The study seeks to scrutinize a Department of Interior report that claims grazing is only responsible for a miniscule amount of the jobs and economic impact created by the agency's programs.
According to the "Department of Interior's Economic Contributions" report, which was released in June, the agency's programs were responsible for 2 million jobs and $363 billion in economic activity during fiscal year 2010.
The report makes much ado about the estimated 388,000 jobs and $44 billion in economic activity generated by recreation and tourism on DOI-managed lands and the 1.3 million jobs and $246 billion in economic activity created by energy development and mining.
But it barely mentions the impact of public lands grazing, estimating it is responsible for 2,500 direct jobs and less than 5,000 indirect jobs and has an economic impact of $640 million.
The PLC, which consists of state and national cattle, sheep and grasslands associations, believes those numbers are way off and has hired an outside company to do an independent analysis of the report.
"This report talks about recreation from beginning to end," PLC Executive Director Dustin Van Liew told Idaho Cattle Association members Dec. 15 during their annual meeting in Sun Valley. "Grazing was basically an afterthought in this report."
He pointed out the BLM administers 18,000 federal grazing permits.
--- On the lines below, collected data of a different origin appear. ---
Calculated properties

Crystal & Space group & Theory & Bulk modulus [GPa] \\
\hline
Rb2FeRuO6 & R3m & MACE-MPA-0 (machine-learned potential) & 46 \\
CdPb2S6Sn3 & C2/m, no. 12 & DFT (PBEsol) & 53 \\
CHf3N3Zr & Pm-3m, no. 221 & DFT (PBEsol) & 279 \\
Ag2Se & Pnma, no. 62 & r2SCAN meta-GGA & 65 \\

The fact that the report credits grazing for only 2,500 direct jobs shows that ranchers themselves weren't counted as direct jobs, he said, despite the fact that most "of those jobs don't exist without access to federal forage."
He also noted that the report's 5,000 jobs total for gazing works out to less than a third of a job per permit.
"We all know common sense wise that doesn't pass the smell test," Van Liew said. "Those are grossly under-reported figures in this study."
He said the PLC will use county and state tax data and case studies "to show exactly how much economic activity is created by grazing."
ICA Executive Director Wyatt Prescott said the industry welcomes PLC's independent analysis and agrees with its criticism of the DOI report.
"As an industry, we know the economic difference we make in communities by being on rangeland," he said. "The biased nature of this report was appalling to our industry. We were extremely disappointed to see that because it was so misrepresentative of our industry."
BLM officials could not be reached for comment Nov. 15. But the report's executive summary admitted that some DOI services can't be fully counted in terms of output or jobs.